Sunday, 17 June 2012

Copy proof


It’s June and the dark shadow of exams is hovering over the life of many muggle children and youngsters. Parents are suffering too. More than in the past do they copy their children’s insecurities and nerves. Worse still, the adult distortion mirror of hindsight and hopefulness often amplifies their experience.

New electronic learning tools have made little difference in these testing times. Used extensively for assignments and evaluations during the course of the learning process, they do not satisfy the basic requirements for a final examination. They are still not identity- and copy-proof.

Indeed, you can require distance students to turn on their webcam for the duration of the examination. But what if the device blacks out during the allotted time? Is the attempt invalidated? This question looms high over any technical setback during the test and holds legal repercussions.

The point of assuring the individuality and originality of the answers is, if possible, even more tricky. A webcam cannot detect a second laptop placed tactically outside its visual field, much less pages of a book or an all too helpful uncle. I have read about examiners who are scanning the students’ eye movements to make sure that no undue wanderings outside the screen occur. Imagine the stress involved in this level of control. No wonder many institutions have abandoned the pursuit of organizing exams online and returned to actual sessions.

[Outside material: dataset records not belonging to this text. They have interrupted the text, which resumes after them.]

Relaxed structures: Sc3RuGa2Al3

Films of Sc3RuGa2Al3 with (10-10) faces were cut to different thicknesses. Each has the bulk's composition, and bare surfaces. Indices refer to the conventional cell of the ordered crystal (P-62m). The in-plane lattice was held at the bulk's, and all atoms relaxed.

The (10-10) surface of Sc3RuGa2Al3 (P-62m), 5.7 Å film, relaxed in r2SCAN:
9
Lattice="6.6322 0 0 0 4.1512 0 0 0 17.7996" pbc="T T F"
Sc 4.619 0 6.667
Ga 0 2.076 6.94
Al 2.513 2.076 7.572
Sc 0.582 0 8.9
Ru 3.454 0 8.9
Al 4.913 2.076 8.9
Al 2.513 2.076 10.228
Ga 0 2.076 10.859
Sc 4.619 0 11.133

The (10-10) surface of Sc3RuGa2Al3 (P-62m), 5.7 Å film, relaxed in PBEsol:
9
Lattice="6.6015 0 0 0 4.1185 0 0 0 17.7996" pbc="T T F"
Sc 4.584 0 6.667
Ga 6.596 2.059 6.906
Al 2.501 2.059 7.571
Sc 0.578 0 8.9
Ru 3.447 0 8.9
Al 4.921 2.059 8.9
Al 2.501 2.059 10.229
Ga 6.596 2.059 10.893
Sc 4.584 0 11.133

The (10-10) surface of Sc3RuGa2Al3 (P-62m), 11.4 Å film, relaxed in r2SCAN:
18
Lattice="6.6322 0 0 0 4.1512 0 0 0 23.5165" pbc="T T F"
Sc 4.636 0 6.64
Ga 6.556 2.076 6.796
Al 2.433 2.076 7.62
Sc 0.547 0 8.818
Ru 3.374 0 8.821
Al 4.921 2.076 8.881
Al 2.589 2.076 10.258
Ga 0.051 2.076 10.794
Sc 4.739 0 11.278
Sc 1.423 0 12.239
Ga 3.367 2.076 12.723
Al 5.905 2.076 13.259
Al 1.605 2.076 14.635
Ru 0.058 0 14.696
Sc 3.863 0 14.699
Al 5.749 2.076 15.897
Ga 3.239 2.076 16.721
Sc 1.32 0 16.876

The (10-10) surface of Sc3RuGa2Al3 (P-62m), 11.4 Å film, relaxed in PBEsol:
18
Lattice="6.6015 0 0 0 4.1185 0 0 0 23.5165" pbc="T T F"
Sc 4.595 0 6.673
Ga 6.525 2.059 6.812
Al 2.418 2.059 7.622
Sc 0.546 0 8.835
Ru 3.365 0 8.848
Al 4.909 2.059 8.901
Al 2.574 2.059 10.266
Ga 0.054 2.059 10.799
Sc 4.72 0 11.286
Sc 1.419 0 12.23
Ga 3.355 2.059 12.717
Al 5.875 2.059 13.25
Al 1.609 2.059 14.615
Ru 0.065 0 14.668
Sc 3.847 0 14.682
Al 5.719 2.059 15.894
Ga 3.224 2.059 16.705
Sc 1.295 0 16.843

The (10-10) surface of Sc3RuGa2Al3 (P-62m), 17.2 Å film, relaxed in r2SCAN:
27
Lattice="6.6322 0 0 0 4.1512 0 0 0 29.2335" pbc="T T F"
Sc 4.623 0 6.636
Ga 6.543 2.076 6.798
Al 2.419 2.076 7.609
Sc 0.535 0 8.806
Ru 3.36 0 8.813
Al 4.903 2.076 8.876
Al 2.572 2.076 10.247
Ga 0.04 2.076 10.78
Sc 4.747 0 11.288
Sc 1.398 0 12.23
Ga 3.349 2.076 12.698
Al 5.879 2.076 13.266
Ru 0.022 0 14.617
Sc 3.868 0 14.617
Al 1.589 2.076 14.617
Al 5.879 2.076 15.967
Ga 3.349 2.076 16.536
Sc 1.398 0 17.003
Sc 4.747 0 17.945
Ga 0.04 2.076 18.454
Al 2.572 2.076 18.987
Sc 0.535 0 20.428
Ru 3.36 0 20.421
Al 4.903 2.076 20.358
Al 2.419 2.076 21.624
Ga 6.543 2.076 22.435
Sc 4.623 0 22.597

The (10-10) surface of Sc3RuGa2Al3 (P-62m), 17.2 Å film, relaxed in PBEsol:
27
Lattice="6.6015 0 0 0 4.1185 0 0 0 29.2335" pbc="T T F"
Sc 4.583 0 6.678
Ga 6.512 2.059 6.824
Al 2.407 2.059 7.621
Sc 0.534 0 8.833
Ru 3.352 0 8.85
Al 4.893 2.059 8.907
Al 2.556 2.059 10.266
Ga 0.042 2.059 10.798
Sc 4.726 0 11.306
Sc 1.393 0 12.239
Ga 3.332 2.059 12.707
Al 5.849 2.059 13.264
Ru 0.021 0 14.617
Sc 3.854 0 14.617
Al 1.586 2.059 14.617
Al 5.849 2.059 15.969
Ga 3.332 2.059 16.527
Sc 1.393 0 16.995
Sc 4.726 0 17.928
Ga 0.042 2.059 18.436
Al 2.556 2.059 18.968
Al 4.893 2.059 20.327
Sc 0.534 0 20.4
Ru 3.352 0 20.383
Al 2.407 2.059 21.612
Ga 6.512 2.059 22.41
Sc 4.583 0 22.555

The (10-10) surface of Sc3RuGa2Al3 (P-62m), 22.9 Å film, relaxed in r2SCAN:
36
Lattice="6.6322 0 0 0 4.1512 0 0 0 34.9504" pbc="T T F"
Sc 4.617 0 6.62
Ga 6.537 2.076 6.782
Al 2.413 2.076 7.592
Sc 0.526 0 8.787
Ru 3.354 0 8.8
Al 4.897 2.076 8.859
Al 2.565 2.076 10.23
Ga 0.031 2.076 10.761
Sc 4.745 0 11.278
Sc 1.391 0 12.212
Ga 3.34 2.076 12.684
Al 5.874 2.076 13.248
Ru 0.016 0 14.596
Sc 3.867 0 14.6
Al 1.579 2.076 14.604
Al 5.873 2.076 15.953
Ga 3.339 2.076 16.519
Sc 1.41 0 17.01
Sc 4.726 0 17.94
Ga 0.023 2.076 18.431
Al 2.556 2.076 18.997
Sc 0.551 0 20.35
Al 4.895 2.076 20.347
Ru 3.332 0 20.355
Al 2.558 2.076 21.703
Ga 0.024 2.076 22.266
Sc 4.707 0 22.739
Sc 1.429 0 23.672
Ga 3.348 2.076 24.189
Al 5.882 2.076 24.72
Al 1.581 2.076 26.092
Ru 0.038 0 26.151
Sc 3.842 0 26.163
Al 5.729 2.076 27.358
Ga 3.221 2.076 28.168
Sc 1.3 0 28.331

The (10-10) surface of Sc3RuGa2Al3 (P-62m), 22.9 Å film, relaxed in PBEsol:
36
Lattice="6.6015 0 0 0 4.1185 0 0 0 34.9504" pbc="T T F"
Sc 4.575 0 6.676
Ga 6.507 2.059 6.821
Al 2.401 2.059 7.619
Sc 0.525 0 8.829
Ru 3.345 0 8.852
Al 4.886 2.059 8.904
Al 2.55 2.059 10.264
Ga 0.034 2.059 10.794
Sc 4.724 0 11.309
Sc 1.385 0 12.235
Ga 3.323 2.059 12.707
Al 5.844 2.059 13.261
Ru 0.015 0 14.611
Sc 3.851 0 14.613
Al 1.578 2.059 14.617
Al 5.843 2.059 15.967
Ga 3.324 2.059 16.523
Sc 1.404 0 17.012
Sc 4.704 0 17.938
Ga 0.023 2.059 18.428
Al 2.542 2.059 18.983
Sc 0.551 0 20.337
Ru 3.316 0 20.34
Al 4.879 2.059 20.333
Al 2.543 2.059 21.69
Ga 0.022 2.059 22.244
Sc 4.686 0 22.715
Sc 1.423 0 23.641
Ga 3.334 2.059 24.157
Al 5.85 2.059 24.686
Al 1.585 2.059 26.046
Ru 0.044 0 26.099
Sc 3.825 0 26.122
Al 5.702 2.059 27.331
Ga 3.206 2.059 28.129
Sc 1.274 0 28.274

Let me move on to the broad and more acute problem of plagiarism, present in all forms of education today and exponentially so in elearning. Of course, one can install plagiarism detection software that will cut each assignment nicely in two percentages, original and copy. It is probably an indispensable tool in higher education. But how to explain what plagiarism is to young people who always had this wealth of information at their fingertips? Is the concept of plagiarism itself not due for a revision?